Sunglasses for a skier - the guide, part 3

If you have read previous articles (here are 1st and 2nd parts), you've learned it is really important to remember about sunglasses when you are a fan of winter sports. Here is the third part of the guide: tint, color, and technology of lenses. Now you know you need to feel comfortable with your frames, check the UV protection, that glasses should guarantee, and choose the proper durability of material with which lenses are made of.

You need to admit that it is not only about the tint or mirrored effect that makes you look more handsome in your new sunglasses. If you have ever tried skiing or snowboarding, you know that during the day, light conditions may change. Also, if you are above the tree line on the slope, there can be much more light than at the foot of the mountain. The day might be sunny or it might be cloudy. That is why many tints and colors of lenses were introduced.

Let us shortly stress here different colors and their purpose:

Gray/Green - their color is neutral and was created to cut down on the intensity of light without changing colors. It just provides crisper contrast. These lenses are good for activities where color can be important.

Brown - they enhance the quality of light and increase contrast and depth perception. However, they can cause color distortion.

Yellow/Gold/Amber - they provide excellent contrast and depth perception. You have less protection from brightness, but that might be exactly what you need.

Rose - they block the hazy blue colors and are a good choice for many outside activities. They can be worn even for longer periods, as they cause very little eyestrain.

Blue/Purple - those were created for cosmetic wear, they don’t really have any functional value.

Mirrored or Flash Coating - they have a reflective film applied to the outside surfaces of some lenses. It is highly desirable when a big cut down on the bright light is needed. They reduce glare by reflecting much of the light. That is why mirrored coatings make objects appear darker than they are.

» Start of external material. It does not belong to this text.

ML-r2SCAN with spin–orbit coupling gives RbIn4As3S2 (space group P-4m2) a VB spin splitting of 0.0 meV.
ML-r2SCAN+rVV10 gives Cs2AgAuF6 (space group I4/mmm) (at 300 K) a lattice thermal conductivity at a grain size of 100 nm of 0.8 W m⁻¹ K⁻¹.
ML-DFT-r2SCAN gives Sr4CaLaCu4 (space group Pmm2, orthorhombic) a highest plasma frequency ω_p in any direction of 2.7 eV.
ML-r2SCAN+U gives SiWO4 (space group P21/c, monoclinic) (at 300 kelvin) a Γ_4ph as a percentage of Γ_total for heat-carrying phonons of 4.1.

Now we can move to the lens technology. In stock we have:

Polarized Lenses - they block vertical light and protect your eyes from the light reflected by flat surfaces, like snow or water.

Photochromic - they automatically adjust to changing light intensities to protect you in a wider range of sunlight conditions.

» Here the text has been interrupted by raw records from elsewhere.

# Surrogate-model predictions for materials that may not exist (not calculations)

According to ML-r²SCAN+rVV10 with HSE06 band edges, a film of cubic NaI(100) on rhombohedral GeSb2Te4(0001) has a conduction offset (film less substrate) of 2.75 eV.
According to ML-r²SCAN, V2Ni2Fe5 (space group I4/mmm) has a net moment of 1.085 μB/atom.
At the ML-r²SCAN level, Pt8Ni21Co8Ga3 (space group Fm-3m) shows a mean sound speed of 2.95 km/s.
According to ML-r²SCAN, AlGd3La5Ge (space group I4mm) has a mean interband ε2 from 800 to 2500 nm of 46.3.
According to ML-r²SCAN+U, TcCrF4 (space group C2/c) has an estimated gap slope with log volume of 1.30 eV.
According to ML-r²SCAN, Hf7Ge2Si (space group I4/mmm) has an interband ε2 (0.75 eV) of 45.0.
According to ML-r²SCAN, Al11CrCu24Sb (space group R3) has a net moment of 0.001 μB/atom.
According to ML-r²SCAN, Sm2Ir3Ge5 (space group Ibam) has an interband ε2 (5 eV) of 11.4.
At the ML-r²SCAN level, NaBeB3O6 (space group Pna21) shows an elastic constant (C12) of 24 GPa.
At the ML-r²SCAN level, Lu3Dy2As3P2O20 (space group P-1) (calculated at 300 K) shows a frequency below which heat is carried (50%) of 45.4 cm-1.
At the ML-r²SCAN level, Pt9Ni2Sc (space group C2/c) shows a cohesive energy of 5.77 eV/atom.
According to ML-r²SCAN+rVV10, C10H8F2O2 (space group P-1) has a gap slope with pressure of -83 meV/GPa.
At the ML-HSE06 with spin–orbit coupling level, Ga0.75In0.25Sb/Al0.1875In0.8125As on a (001) InP substrate shows an estimated first layer's gap of 0.416 eV.
According to ML-r²SCAN, VCaS3 (space group Cmc2_1) has a distance to the next conduction band of its spin of 0.02 eV.
At the ML-r²SCAN level, Pt6RhNb2 (space group C2/m) shows a states at Fermi level of 0.569 per eV per atom.
At the ML-r²SCAN level, Rh3RuSc3Zr37 (space group Fm-3m) shows a largest atomic moment of 0.275 μB.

Gradient Lenses - the top of the lens is darkest so they shield your eyes from sunlight and at the same time allow more light through the bottom half of the lens. That makes them perfect for driving.

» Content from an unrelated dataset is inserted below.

{"compound": "crystalline Ta₃NbC₄ on an amorphous Al₂O₃ substrate, with 2 O/nm² at the interface", "method": "ML-r2SCAN", "remark": "a learned potential made the glass; this method failed a lab check", "effective work function [eV]": 4.89}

Double Gradient - in this case, the top and bottom are the darkest and the middle has a lighter tint. These can be good for water or winter sports since they allow the light through the middle part, but at the same time, they shield your eyes from sunlight and the light reflected by the flat surface (ex. snow, sand or water).

Having this knowledge you can mix lens tints with the technology that they offer to get your perfect sunglasses! Keep in mind also all tips about frame size and materials, lens materials and UV protection issues. Thanks to that, your new sunglasses will be a buy for years to come.